Some have argued against LWD, citing costs of both the service itself and the potential risk of high lost-in-hole (LIH) cost. But in addition to improving ROP and the additional production outweighing the marginal added-service costs, LWD lowers drilling risk by allowing operators to monitor downhole drilling mechanics data that can identify borehole stability problems. It can be noted that no LIH events have been recorded in more than 50 shale gas wells employing advanced LWD techniques in laterals at the time of publication.

Additionally, real-time LWD azimuthal images can provide high-resolution structure mapping through improved depth matching of horizons. This assists in defining subsequent drilling targets in the play by improving the precision of the landing depth reference and thus enhancing an understanding of structure undulation and property variation.

Finally, the compressional, C-66 horizontal and C-55 vertical shears, and Stoneley measurements obtained from the LWD sonic tool enable direct calculation of the vertical and horizontal mechanical rock properties along the lateral. The computed outputs of elastic moduli, Poisson’s ratio, unconfined compressive strength, and minimum horizontal stress gradient are then used to enhance completion design via stage selection of similar stressed rocks, improved perforation cluster placement in the stages targeting the lowest stressed intervals, or by avoiding stage selection of non-productive intervals.

In addition to the Stoneley measurement’s use as a source for the C-55 vertical shear, it is also employed to identify and characterize borehole fractures via reflection analysis. Knowing whether fractures are open or healed is another critical input into completion design.

It is critically important to quantify the mechanical properties in these highly anisotropic environmentsbecause of all of the rock properties correlating to enhanced production; they are the most variable along the lateral. Microseismic data from the field clearly show that while the perforations were placed into the “brittle” high-stress interval, the fractures actually diverted into the nearby low-stress interval.

Unfortunately, without direct access via correctly placed perforations, near-well pinch-out in the high-stress rock will likely constrict the perforation channels, reducing or eliminating production in this stage. Total stage length and perforation cluster placement should be based on similar rock properties, similar stress, and hazard avoidance such as swelling clays.

Bottom-line results
LWD data also can be used to optimize frac stage design. The data are used to identify stress variability within each stage and across the well, avoid stimulating faults that can produce water or other hazards, target free gas, exploit fractures, and prevent swelling clays. These data assist in grouping like rock properties so perforations can be placed strategically to optimize production, avoiding faults while exploiting fractures.

A comparison of three-month production rates from similar wells placed at the beginning of field development shows significant improvement using LWD techniques. As always, there are some caveats. Exceptions to the assumptions presented can be the result of substantial variations in far-field formation properties that do not show up near the borehole. Thus, it becomes critical to further integrate post-production data with the entire field, including offsets, laterals, and the far field.

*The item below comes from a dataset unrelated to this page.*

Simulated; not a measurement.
{"formula": "C17H10Br2O4S", "space_group": "P-1", "property": "electric field gradients and quadrupole couplings", "method": {"name": "r²SCAN+rVV10", "program": "dft", "known_error": "In our tests on 74 crystals, 83 quadrupole couplings of various elements lay typically 10% from the measured ones, and within 25% four times in five, though small ones can be far off."}, "notes": ["The gradients are for atoms at rest. Vzz is the tensor's principal value of largest size. A coupling is the size of eQVzz/h, for the isotope's tabulated quadrupole moment Q (Stone, IAEA, INDC(NDS)-0833, 2021). A site's number counts its element's sites in the structure's order.", "Our tests had no ²H. Where water or a CH₃, NH₃ or NH₄ group turns, a measured coupling is an average, and can be far smaller.", "The remaining notes are on the crystal's structure and ground state.", "In a crystal of molecules, the gap in r²SCAN+rVV10 was typically 35 to 45% narrower than by G₀W₀ in our tests."], "structure": {"cell": {"a": 6.786, "b": 10.221, "c": 11.558, "alpha": 89.95, "beta": 99.71, "gamma": 97.39}, "sites": [["C", "2i", 0.0144, 0.2092, 0.4775], ["C", "2i", 0.0396, 0.121, 0.3821], ["C", "2i", 0.0792, 0.9508, 0.1999], ["C", "2i", 0.0882, 0.9833, 0.8102], ["C", "2i", 0.1048, 0.8981, 0.7195], ["C", "2i", 0.1135, 0.5929, 0.3636], ["C", "2i", 0.1673, 0.7253, 0.548], ["C", "2i", 0.2094, 0.0548, 0.3907], ["C", "2i", 0.2184, 0.6298, 0.4701], ["C", "2i", 0.2278, 0.972, 0.3002], ["C", "2i", 0.2322, 0.6066, 0.0797], ["C", "2i", 0.2963, 0.7518, 0.652], ["C", "2i", 0.3308, 0.5585, 0.1834], ["C", "2i", 0.3435, 0.676, 0.0038], ["C", "2i", 0.3482, 0.3517, 0.8626], ["C", "2i", 0.4478, 0.3044, 0.966], ["C", "2i", 0.46, 0.4204, 0.7869], ["H", "2i", -0.0193, 0.6352, 0.3244], ["H", "2i", 0.0693, 0.589, 0.0568], ["H", "2i", 0.0962, 0.8845, 0.1301], ["H", "2i", 0.2059, 0.9969, 0.8868], ["H", "2i", 0.1854, 0.3342, 0.8415], ["H", "2i", 0.268, 0.7113, 0.9221], ["H", "2i", 0.3234, 0.0713, 0.4688], ["H", "2i", 0.3533, 0.5845, 0.5023], ["H", "2i", 0.385, 0.4562, 0.705], ["H", "2i", 0.4342, 0.7075, 0.6752], ["O", "2i", 0.0059, 0.4051, 0.2104], ["O", "2i", 0.1362, 0.225, 0.5697], ["O", "2i", 0.2713, 0.8339, 0.7354], ["O", "2i", 0.3221, 0.3977, 0.3568], ["S", "2i", 0.1876, 0.4724, 0.2806], ["Br", "2i", 0.2925, 0.2102, 0.0684], ["Br", "2i", 0.4604, 0.8853, 0.3117]], "relaxed_in": "r²SCAN+rVV10", "starting_structure": "a measured one from the Crystallography Open Database"}, "values": {"sites": {"C1": {"Vzz_1e21_V_per_m2": 3.9, "asymmetry": 0.15}, "C2": {"Vzz_1e21_V_per_m2": 2.1, "asymmetry": 0.13}, "C3": {"Vzz_1e21_V_per_m2": 2.82, "asymmetry": 0.18}, "C4": {"Vzz_1e21_V_per_m2": 2.5, "asymmetry": 0.21}, "C5": {"Vzz_1e21_V_per_m2": -3.73, "asymmetry": 0.53}, "C6": {"Vzz_1e21_V_per_m2": -2.07, "asymmetry": 0.26}, "C7": {"Vzz_1e21_V_per_m2": 1.49, "asymmetry": 0.35}, "C8": {"Vzz_1e21_V_per_m2": 2.9, "asymmetry": 0.27}, "C9": {"Vzz_1e21_V_per_m2": 3.82, "asymmetry": 0.35}, "C10": {"Vzz_1e21_V_per_m2": -3.2, "asymmetry": 0.51}, "C11": {"Vzz_1e21_V_per_m2": 3.04, "asymmetry": 0.11}, "C12": {"Vzz_1e21_V_per_m2": -4.46, "asymmetry": 0.23}, "C13": {"Vzz_1e21_V_per_m2": -2.02, "asymmetry": 0.42}, "C14": {"Vzz_1e21_V_per_m2": 2.85, "asymmetry": 0.28}, "C15": {"Vzz_1e21_V_per_m2": 2.54, "asymmetry": 0.18}, "C16": {"Vzz_1e21_V_per_m2": -3.58, "asymmetry": 0.42}, "C17": {"Vzz_1e21_V_per_m2": 3.08, "asymmetry": 0.14}, "H1": {"Vzz_1e21_V_per_m2": 2.91, "asymmetry": 0.06, "isotope": "2H", "quadrupole_coupling_size_MHz": 0.201, "highest_NQR_line_MHz": 0.154}, "H2": {"Vzz_1e21_V_per_m2": 2.85, "asymmetry": 0.04, "isotope": "2H", "quadrupole_coupling_size_MHz": 0.197, "highest_NQR_line_MHz": 0.15}, "H3": {"Vzz_1e21_V_per_m2": 2.85, "asymmetry": 0.05, "isotope": "2H", "quadrupole_coupling_size_MHz": 0.197, "highest_NQR_line_MHz": 0.151}, "H4": {"Vzz_1e21_V_per_m2": 2.86, "asymmetry": 0.06, "isotope": "2H", "quadrupole_coupling_size_MHz": 0.198, "highest_NQR_line_MHz": 0.151}, "H5": {"Vzz_1e21_V_per_m2": 2.93, "asymmetry": 0.08, "isotope": "2H", "quadrupole_coupling_size_MHz": 0.202, "highest_NQR_line_MHz": 0.156}, "H6": {"Vzz_1e21_V_per_m2": 2.84, "asymmetry": 0.06, "isotope": "2H", "quadrupole_coupling_size_MHz": 0.197, "highest_NQR_line_MHz": 0.15}, "H7": {"Vzz_1e21_V_per_m2": 2.8, "asymmetry": 0.05, "isotope": "2H", "quadrupole_coupling_size_MHz": 0.194, "highest_NQR_line_MHz": 0.148}, "H8": {"Vzz_1e21_V_per_m2": 2.69, "asymmetry": 0.06, "isotope": "2H", "quadrupole_coupling_size_MHz": 0.186, "highest_NQR_line_MHz": 0.143}, "H9": {"Vzz_1e21_V_per_m2": 2.86, "asymmetry": 0.06, "isotope": "2H", "quadrupole_coupling_size_MHz": 0.198, "highest_NQR_line_MHz": 0.151}, "H10": {"Vzz_1e21_V_per_m2": 2.6, "asymmetry": 0.1, "isotope": "2H", "quadrupole_coupling_size_MHz": 0.18, "highest_NQR_line_MHz": 0.139}, "O1": {"Vzz_1e21_V_per_m2": 12.1, "asymmetry": 0.26, "isotope": "17O", "quadrupole_coupling_size_MHz": 7.46, "highest_NQR_line_MHz": 2.21}, "O2": {"Vzz_1e21_V_per_m2": -16.9, "asymmetry": 0.04, "isotope": "17O", "quadrupole_coupling_size_MHz": 10.5, "highest_NQR_line_MHz": 3.14}, "O3": {"Vzz_1e21_V_per_m2": 14.6, "asymmetry": 0.07, "isotope": "17O", "quadrupole_coupling_size_MHz": 9.06, "highest_NQR_line_MHz": 2.72}, "O4": {"Vzz_1e21_V_per_m2": 12.0, "asymmetry": 0.2, "isotope": "17O", "quadrupole_coupling_size_MHz": 7.44, "highest_NQR_line_MHz": 2.21}, "S": {"Vzz_1e21_V_per_m2": -1.58, "asymmetry": 0.43, "isotope": "33S", "quadrupole_coupling_size_MHz": 2.66, "highest_NQR_line_MHz": 1.37}, "Br1": {"Vzz_1e21_V_per_m2": 74.2, "asymmetry": 0.11, "Vzz_axis": "towards a neighbouring C", "isotope": "79Br", "quadrupole_coupling_size_MHz": 554, "highest_NQR_line_MHz": 278}, "Br2": {"Vzz_1e21_V_per_m2": 76.1, "asymmetry": 0.07, "Vzz_axis": "towards a neighbouring C", "isotope": "79Br", "quadrupole_coupling_size_MHz": 568, "highest_NQR_line_MHz": 284}}}, "ground_state": {"method": "r²SCAN+rVV10", "program": "dft", "energy_above_hull_meV_per_atom": 307, "magnetic_order": "none"}, "notes_on_the_results": {"notes": ["By Löwdin's projections, Br1's p orbital along the axis of Vzz holds 1.19 electrons, and the two across it 1.94 each on average; Br2's p orbital along the axis of Vzz holds 1.18 electrons, and the two across it 1.94 each on average. These counts move charge from anions to cations, so they compare only between sites with like neighbours, and to about 0.03 electron. In our tests such counts followed large changes of a gradient, but not always those of about 10%.", "The remaining notes are on the crystal's structure and ground state.", "Its volume ends 6% smaller than in the measured structure from which it began. The calculation leaves out thermal and zero-point expansion."]}, "run_times": {"this_property": ["r²SCAN+rVV10 single point with electric field gradients (68 atoms, 60 k-points): 22 s on 16 vCPUs (AMD EPYC).", "r²SCAN+rVV10 single point (68 atoms, 60 k-points): 92 s on 16 vCPUs (Intel Xeon).", "Together these used 30 vCPU-minutes."]}}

Increasingly, using LWD tools for real-time formation evaluation in horizontal shale gas wells is proving cost-effective, especially as industry moves away from the standard of using them not just to define a reservoir but to a new paradigm of full integration that includes completion design.

This article is based on paper SPE 139007-PP, “Unlocking the Secrets for Viable and Sustainable Shale Gas Development,” presented at the SPE Eastern Regional Meeting held in Morgan-town, W.Va., Oct. 12–14, 2010.